I'm puzzled by your two choices.
Target Retirement Income (VTINF) is already 65% bonds and 5% short-term; it is already 30% stocks and as close to 70% bonds as makes no difference. And about 20% of its stocks are foreign, so you have your foreign exposure.
By adding Total International in option 2, you are saying that VTINF doesn't have enough foreign to suit you--yet option 1 contained no foreign at all!
This is not advice, just thoughts.
If you want the reassurance of a portfolio that is very reasonable, that embodies the "conventional wisdom," and in which you deliberately put the decision into someone else's hands, then why not 100% Target Retirement Income? Then it's done, and Vanguard rebalances for you.
Nobody can prove that anything else is all that likely to be all that much better.
Now, when you take an all-in-one fund and start adding outriggers to it to tilt it closer to your liking, that means you sort of know what your liking is. One outrigger might make sense, but by the time you are adding two or more it seems a little silly.
It seems to me that there's nothing wrong with adding outriggers to a blended fund, but it just seems less than straightforward. If you don't like the balance of a Betty Crocker mix, then why not mix from scratch instead of adding this and that to the mix? If nothing else, the rebalancing calculations are easier!

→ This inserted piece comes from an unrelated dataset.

Simulation summary

With DFT-r2SCAN, we obtain for an In atom (bonded to 6 O; 3.56 Å from the defect) at an O vacancy (charge +2; the missing O was bonded to 3 In and 1 Ga; nearest metals In at 2.0 Å, Ga at 2.2 Å, In at 2.4 Å, In at 2.8 Å and Zn at 3.5 Å) in amorphous InGaZnO4 of low density (4.75 g/cm³) (remark: not checked against measurements; a learned potential made the glass; without the cell's charged background, about 0.2 eV higher per unit of positive charge; with the core hole its sign may differ) an In 1s binding energy shift in the initial-state approximation, relative to the In mean in the pristine film of 0.40 eV and an initial-state In 1s core-level binding energy shift relative to the same atom in the defect-free structure of 0.02 eV.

Target Retirement Income only has seven funds in it. Buy those same seven funds and adjust the percentages to your taste. Or, better yet, lump the three foreign funds and buy Total Bond, Total Stock, Inflation-Protected, International, and Prime Money Market in whatever proportions you like.
Annual income twenty pounds, annual expenditure nineteen nineteen and six, result happiness; Annual income twenty pounds, annual expenditure twenty pounds ought and six, result misery.